A single number is needed: how many lines of the data below contain "monoclinic".
______
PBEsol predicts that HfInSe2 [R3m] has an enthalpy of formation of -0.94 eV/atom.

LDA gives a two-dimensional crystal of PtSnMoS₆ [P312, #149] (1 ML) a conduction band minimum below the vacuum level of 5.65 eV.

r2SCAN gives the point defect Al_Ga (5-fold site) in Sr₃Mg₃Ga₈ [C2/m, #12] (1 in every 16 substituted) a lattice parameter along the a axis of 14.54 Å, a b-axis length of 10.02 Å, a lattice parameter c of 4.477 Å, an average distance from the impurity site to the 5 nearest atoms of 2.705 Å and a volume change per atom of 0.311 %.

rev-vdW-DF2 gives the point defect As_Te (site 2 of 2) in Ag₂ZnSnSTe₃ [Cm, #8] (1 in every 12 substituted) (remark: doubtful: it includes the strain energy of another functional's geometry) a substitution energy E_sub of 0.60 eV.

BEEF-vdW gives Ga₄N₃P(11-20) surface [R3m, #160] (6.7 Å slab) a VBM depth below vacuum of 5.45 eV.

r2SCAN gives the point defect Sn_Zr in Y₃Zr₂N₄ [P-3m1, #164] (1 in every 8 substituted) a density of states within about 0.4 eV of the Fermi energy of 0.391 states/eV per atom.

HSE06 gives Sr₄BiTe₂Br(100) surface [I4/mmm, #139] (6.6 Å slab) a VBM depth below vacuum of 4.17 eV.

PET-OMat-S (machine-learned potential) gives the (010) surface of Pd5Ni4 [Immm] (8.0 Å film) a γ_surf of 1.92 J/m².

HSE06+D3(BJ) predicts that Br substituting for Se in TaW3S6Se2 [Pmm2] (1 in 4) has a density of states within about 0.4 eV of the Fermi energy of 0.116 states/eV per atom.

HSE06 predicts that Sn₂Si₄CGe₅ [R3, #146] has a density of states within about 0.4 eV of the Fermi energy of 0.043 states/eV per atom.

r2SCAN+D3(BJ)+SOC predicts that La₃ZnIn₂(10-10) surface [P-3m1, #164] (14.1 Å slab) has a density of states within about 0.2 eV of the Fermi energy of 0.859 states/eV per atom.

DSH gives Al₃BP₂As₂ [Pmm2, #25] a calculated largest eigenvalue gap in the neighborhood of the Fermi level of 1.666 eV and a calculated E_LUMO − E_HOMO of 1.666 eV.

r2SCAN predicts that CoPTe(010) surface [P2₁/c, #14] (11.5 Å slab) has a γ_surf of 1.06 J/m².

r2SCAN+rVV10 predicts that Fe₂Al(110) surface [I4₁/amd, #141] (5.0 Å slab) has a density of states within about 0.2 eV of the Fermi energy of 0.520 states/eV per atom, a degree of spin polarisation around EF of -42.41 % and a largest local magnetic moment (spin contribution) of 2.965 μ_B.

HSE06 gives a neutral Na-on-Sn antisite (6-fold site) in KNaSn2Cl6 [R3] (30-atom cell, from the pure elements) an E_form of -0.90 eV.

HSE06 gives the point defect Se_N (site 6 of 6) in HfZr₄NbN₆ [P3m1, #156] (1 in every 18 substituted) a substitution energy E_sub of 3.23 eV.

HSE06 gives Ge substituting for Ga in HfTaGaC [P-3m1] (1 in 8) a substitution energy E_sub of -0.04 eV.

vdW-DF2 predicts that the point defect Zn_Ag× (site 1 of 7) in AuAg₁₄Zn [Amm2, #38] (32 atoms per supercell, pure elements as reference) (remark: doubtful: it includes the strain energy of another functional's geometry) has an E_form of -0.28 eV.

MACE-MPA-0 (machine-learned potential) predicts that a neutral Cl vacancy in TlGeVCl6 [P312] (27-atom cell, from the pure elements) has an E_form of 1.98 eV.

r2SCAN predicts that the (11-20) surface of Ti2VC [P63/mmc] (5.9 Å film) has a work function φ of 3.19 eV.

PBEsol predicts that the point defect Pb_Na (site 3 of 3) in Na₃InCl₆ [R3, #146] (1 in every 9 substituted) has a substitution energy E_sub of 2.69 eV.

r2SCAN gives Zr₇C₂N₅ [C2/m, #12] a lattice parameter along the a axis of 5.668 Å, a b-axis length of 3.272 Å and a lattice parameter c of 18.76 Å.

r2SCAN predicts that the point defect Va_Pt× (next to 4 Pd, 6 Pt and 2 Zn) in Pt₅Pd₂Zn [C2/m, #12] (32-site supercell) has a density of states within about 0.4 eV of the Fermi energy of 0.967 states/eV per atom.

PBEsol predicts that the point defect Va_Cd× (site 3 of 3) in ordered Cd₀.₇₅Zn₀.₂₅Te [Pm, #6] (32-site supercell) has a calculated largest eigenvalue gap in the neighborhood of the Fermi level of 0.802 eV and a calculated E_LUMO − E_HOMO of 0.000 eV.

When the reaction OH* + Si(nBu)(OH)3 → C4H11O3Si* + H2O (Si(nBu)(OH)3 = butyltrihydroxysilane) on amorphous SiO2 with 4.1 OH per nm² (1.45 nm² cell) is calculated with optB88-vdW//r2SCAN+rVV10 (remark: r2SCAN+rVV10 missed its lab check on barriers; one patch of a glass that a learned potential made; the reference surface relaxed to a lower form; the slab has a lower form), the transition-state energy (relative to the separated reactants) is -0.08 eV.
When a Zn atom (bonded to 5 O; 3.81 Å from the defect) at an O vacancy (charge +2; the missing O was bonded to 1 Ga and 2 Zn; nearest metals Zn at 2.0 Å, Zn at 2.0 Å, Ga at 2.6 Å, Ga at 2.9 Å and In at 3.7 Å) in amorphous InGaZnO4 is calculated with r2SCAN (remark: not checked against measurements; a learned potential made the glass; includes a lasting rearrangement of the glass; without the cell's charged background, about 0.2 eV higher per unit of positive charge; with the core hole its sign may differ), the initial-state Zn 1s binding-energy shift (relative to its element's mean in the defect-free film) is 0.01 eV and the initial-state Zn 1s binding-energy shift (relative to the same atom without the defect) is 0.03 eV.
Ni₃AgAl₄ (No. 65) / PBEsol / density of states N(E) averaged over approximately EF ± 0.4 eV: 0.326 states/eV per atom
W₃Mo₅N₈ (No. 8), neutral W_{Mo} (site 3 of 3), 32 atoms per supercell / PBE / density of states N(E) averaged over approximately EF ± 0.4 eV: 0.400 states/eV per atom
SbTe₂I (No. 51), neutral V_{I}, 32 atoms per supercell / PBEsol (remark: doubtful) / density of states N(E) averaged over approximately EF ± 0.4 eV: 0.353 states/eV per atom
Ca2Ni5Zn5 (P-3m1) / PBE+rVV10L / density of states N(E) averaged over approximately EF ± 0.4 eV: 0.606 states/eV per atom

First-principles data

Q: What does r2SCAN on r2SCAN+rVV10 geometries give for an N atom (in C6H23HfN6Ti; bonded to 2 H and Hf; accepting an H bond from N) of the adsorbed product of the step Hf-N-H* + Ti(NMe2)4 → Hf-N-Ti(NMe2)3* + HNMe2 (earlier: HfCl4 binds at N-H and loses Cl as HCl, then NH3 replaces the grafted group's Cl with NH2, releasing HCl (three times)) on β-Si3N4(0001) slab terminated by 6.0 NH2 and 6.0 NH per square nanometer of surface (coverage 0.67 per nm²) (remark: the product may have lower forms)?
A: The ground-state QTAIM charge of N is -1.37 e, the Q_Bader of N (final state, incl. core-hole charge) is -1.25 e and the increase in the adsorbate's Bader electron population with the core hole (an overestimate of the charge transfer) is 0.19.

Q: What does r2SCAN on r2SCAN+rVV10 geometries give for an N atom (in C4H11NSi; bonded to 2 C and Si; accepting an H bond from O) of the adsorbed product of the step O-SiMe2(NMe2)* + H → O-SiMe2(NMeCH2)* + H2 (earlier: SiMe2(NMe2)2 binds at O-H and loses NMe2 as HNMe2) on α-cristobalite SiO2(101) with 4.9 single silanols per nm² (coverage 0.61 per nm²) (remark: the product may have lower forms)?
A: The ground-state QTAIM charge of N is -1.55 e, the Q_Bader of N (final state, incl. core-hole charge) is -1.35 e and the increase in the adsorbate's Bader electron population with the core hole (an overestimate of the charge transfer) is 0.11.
______
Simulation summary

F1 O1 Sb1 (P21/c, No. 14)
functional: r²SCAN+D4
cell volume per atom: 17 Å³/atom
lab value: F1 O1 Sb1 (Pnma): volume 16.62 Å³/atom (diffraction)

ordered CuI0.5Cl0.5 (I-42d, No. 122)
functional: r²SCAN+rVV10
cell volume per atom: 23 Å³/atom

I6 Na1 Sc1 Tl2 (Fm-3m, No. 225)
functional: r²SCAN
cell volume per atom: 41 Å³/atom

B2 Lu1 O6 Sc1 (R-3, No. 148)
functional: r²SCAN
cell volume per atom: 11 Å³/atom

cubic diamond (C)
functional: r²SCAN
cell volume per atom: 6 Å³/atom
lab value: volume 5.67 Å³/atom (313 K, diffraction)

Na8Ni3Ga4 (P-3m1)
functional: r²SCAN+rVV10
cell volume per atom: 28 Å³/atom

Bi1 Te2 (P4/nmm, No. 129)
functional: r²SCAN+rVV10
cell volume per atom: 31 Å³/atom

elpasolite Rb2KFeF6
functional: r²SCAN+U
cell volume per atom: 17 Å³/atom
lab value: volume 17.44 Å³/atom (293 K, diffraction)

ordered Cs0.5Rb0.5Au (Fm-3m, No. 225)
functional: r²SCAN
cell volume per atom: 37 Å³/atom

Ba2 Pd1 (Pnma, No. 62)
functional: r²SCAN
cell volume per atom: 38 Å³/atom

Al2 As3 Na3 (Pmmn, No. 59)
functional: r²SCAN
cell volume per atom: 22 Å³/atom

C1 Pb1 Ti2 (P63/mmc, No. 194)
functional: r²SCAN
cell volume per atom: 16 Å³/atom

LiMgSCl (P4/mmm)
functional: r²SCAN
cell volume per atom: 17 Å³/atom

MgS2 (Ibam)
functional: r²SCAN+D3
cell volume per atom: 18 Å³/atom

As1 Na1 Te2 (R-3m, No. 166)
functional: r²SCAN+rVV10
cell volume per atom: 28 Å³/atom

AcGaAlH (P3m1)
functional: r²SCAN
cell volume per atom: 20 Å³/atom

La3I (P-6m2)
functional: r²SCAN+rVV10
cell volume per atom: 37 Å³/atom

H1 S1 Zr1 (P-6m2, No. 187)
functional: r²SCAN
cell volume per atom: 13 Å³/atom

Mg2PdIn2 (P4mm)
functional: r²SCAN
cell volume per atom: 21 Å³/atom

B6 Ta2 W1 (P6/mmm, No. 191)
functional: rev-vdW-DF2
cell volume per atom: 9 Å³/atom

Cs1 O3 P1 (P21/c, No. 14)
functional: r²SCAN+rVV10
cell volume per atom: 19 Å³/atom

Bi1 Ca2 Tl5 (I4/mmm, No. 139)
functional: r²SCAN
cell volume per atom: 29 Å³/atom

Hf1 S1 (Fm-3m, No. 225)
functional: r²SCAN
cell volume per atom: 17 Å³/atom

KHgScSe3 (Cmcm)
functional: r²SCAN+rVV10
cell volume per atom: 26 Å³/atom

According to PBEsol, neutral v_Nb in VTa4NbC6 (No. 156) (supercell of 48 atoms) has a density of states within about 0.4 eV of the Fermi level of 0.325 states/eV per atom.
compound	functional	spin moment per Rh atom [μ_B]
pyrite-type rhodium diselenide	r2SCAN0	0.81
______
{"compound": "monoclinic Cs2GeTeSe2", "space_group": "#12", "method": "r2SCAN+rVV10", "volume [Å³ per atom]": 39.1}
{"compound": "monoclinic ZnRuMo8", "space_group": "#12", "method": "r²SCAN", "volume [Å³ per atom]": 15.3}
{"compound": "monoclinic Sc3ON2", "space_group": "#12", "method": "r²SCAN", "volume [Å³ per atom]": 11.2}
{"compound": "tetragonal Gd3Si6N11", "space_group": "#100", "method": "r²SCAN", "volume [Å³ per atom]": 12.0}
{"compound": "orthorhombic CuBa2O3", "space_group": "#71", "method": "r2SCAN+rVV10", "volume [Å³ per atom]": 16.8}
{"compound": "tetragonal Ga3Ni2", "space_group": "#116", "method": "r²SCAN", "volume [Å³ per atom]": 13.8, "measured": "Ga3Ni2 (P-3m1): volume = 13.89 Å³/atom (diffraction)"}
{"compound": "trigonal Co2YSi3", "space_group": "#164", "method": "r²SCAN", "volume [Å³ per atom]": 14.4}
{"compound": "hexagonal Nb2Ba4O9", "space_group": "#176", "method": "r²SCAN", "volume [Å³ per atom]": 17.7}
______
- [Reply to the task]
3